Added by groente 2018-11-28 11:30:32 . Updated 2018-12-16 11:30:15 .

Status:
Resolved
Priority:
Normal
Assignee:
Category:
Infrastructure
Target version:
Start date:
2018-11-28
Due date:
% Done:

100%

Feature Branch:
Type of work:
Sysadmin
Blueprint:

Starter:
Affected tool:
Deliverable for:

Description

lv’s should be spread across the different raid arrays for optimal i/o performance.


Subtasks


Related issues

Related to Tails - Feature #16041: Replace rotating drives with new SSDs on lizard Resolved 2018-10-11

History

#1 Updated by groente 2018-11-28 11:30:42

  • related to Feature #16041: Replace rotating drives with new SSDs on lizard added

#2 Updated by intrigeri 2018-11-28 12:36:38

  • Target version set to Tails_3.12
  • % Done changed from 0 to 20

I’m done with the initial attempt. I’ll check Munin in a week or two and will adjust things as needed.

#3 Updated by intrigeri 2018-11-29 13:23:47

OK, no need to wait a week to adjust a bit: after 24h it’s clear that md4 still gets way more I/O than md3 and md5; all the numbers match (IOPS, latency, throughput). That’s not surprising: my initial plan only covered the top IO consumers and almost everything else is still on md4. I’ll move some more stuff out of it.
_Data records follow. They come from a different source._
[DFT (r2SCAN)] trigonal AlAuNiHf (P-3m1, no. 164), neutral V_Au, 32-atom cell, from the pure elements: E_form = 1.78 eV
[DFT (r2SCAN)] Cd4ZnS4Te (Cm), neutral S vacancy (site 4 of 4), 30-atom cell, from the pure elements: E_form = 3.40 eV
[PET-OMat-S (machine-learned potential)] monoclinic AlGaMg3N4 (Cc, no. 9), neutral V_Mg (site 3 of 3), 36-atom cell, from the pure elements: E_form = 3.38 eV
[optB86b-vdW] Ge7Si9 (Cm), neutral Si vacancy (site 4 of 9), 48-atom cell, Ge-rich (remark: doubtful: it includes the strain energy of another functional's geometry): E_form = 3.17 eV
[hybrid DFT (HSE06)] triclinic InNaSb (P1, no. 1), neutral Na_i, 36-atom cell, from the pure elements (remark: doubtful: it includes the strain energy of another functional's geometry): E_form = -0.18 eV
[N12] tetragonal Ni3RuY4 (P4/mmm, no. 123), neutral V_Ni (site 1 of 2), 32-atom cell, from the pure elements (remark: doubtful: it includes the strain energy of another functional's geometry): E_form = 1.08 eV
[SevenNet-0 (machine-learned potential)] tetragonal AlCu2Y3 (P4/mmm, no. 123), neutral V_Y (14-fold site), 24-atom cell, from the pure elements: E_form = 1.69 eV
[SevenNet-0+D3(BJ) (machine-learned potential)] WMo2SnS8 (P-6m2), neutral S vacancy (site 1 of 4), 48-atom cell, from the pure elements: E_form = 3.71 eV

When MnHgTe$_{2}$ (P3m1) is calculated with LDA+SOC (remark: not the ground state), the magnetic moment is 1.22 μB/atom.
When In2HfBr5I (I4mm) is calculated with SCAN (remark: doubtful: it includes the strain energy of another functional's geometry), the formation energy is -1.29 eV/atom.
When InGa2N2Sb (P3m1) is calculated with r2SCAN (remark: doubtful: it includes the strain energy of another functional's geometry), the formation energy is 0.00 eV/atom.
We ran HSE06 on SnCd$_{2}$Se$_{3}$S (Cm) (under uniaxial strain of +2.4% in the [001] direction) and found that its calculated band gap is 2.17 eV.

#4 Updated by intrigeri 2018-11-29 13:31:12

Moved root, jenkins-system and bittorrent-system from md4 to md5.

#5 Updated by intrigeri 2018-12-08 08:01:20

Over the last 7 days:

  • read IOPS:
    • average is rather well balanced, with md4 quite lower than the other arrays though
    • max is much higher on md5 than elsewhere
  • write IOPS:
    • average is much higher on md4 than other arrays
    • max is very low on md3 and 72% higher on md4 than md5
  • disk latency:
    • average is good on md3 and md5 but it’s 16 times bigger on md4
    • max is OK on md3 and md5 but much bigger (2.13s) on md4 which is somewhat concerning
  • throughput, utilization: nothing remarkable

#6 Updated by intrigeri 2018-12-08 08:24:16

Zooming in, only the md4 write IOPS and latency is still concerning. It’s fully correlated with jenkins-data and it increased substantially since we started generating USB images on all branches (Feature #16154), i.e. just after my initial analysis (Feature #16041#note-13) of the per-LV I/O consumption… too bad, but we knew it would have to be an incremental process anyway. Apart of jenkins-data, the biggest consumers of write I/O on md4 is isobuilder3-data, so I’m moving it to md3 which is relatively underloaded in terms of write I/O. This does not leave much space left on md3 (30GB) but it should improve things until we actually need more space there.

#7 Updated by intrigeri 2018-12-16 11:30:15

  • Status changed from In Progress to Resolved
  • Assignee deleted (intrigeri)
  • % Done changed from 20 to 100

md4’s average latency (73ms) is now “only” about 7.5 times bigger than the other arrays, i.e. twice better than before my last changes. md4 average write IOPS is now “only” about twice bigger than the other arrays. I think this is good enough. Other metrics are OK.

The only way I see to balance this even better would be to spread jenkins-data over multiple arrays. Such an allocation algorithm would be more difficult to maintain: we already have a hard time ensuring LVs remain on “their” PV when we grow them as part of day-to-day system operations; I’d rather not make this even harder => IMO the cost/benefit of spending more time on this ticket would not be worth it.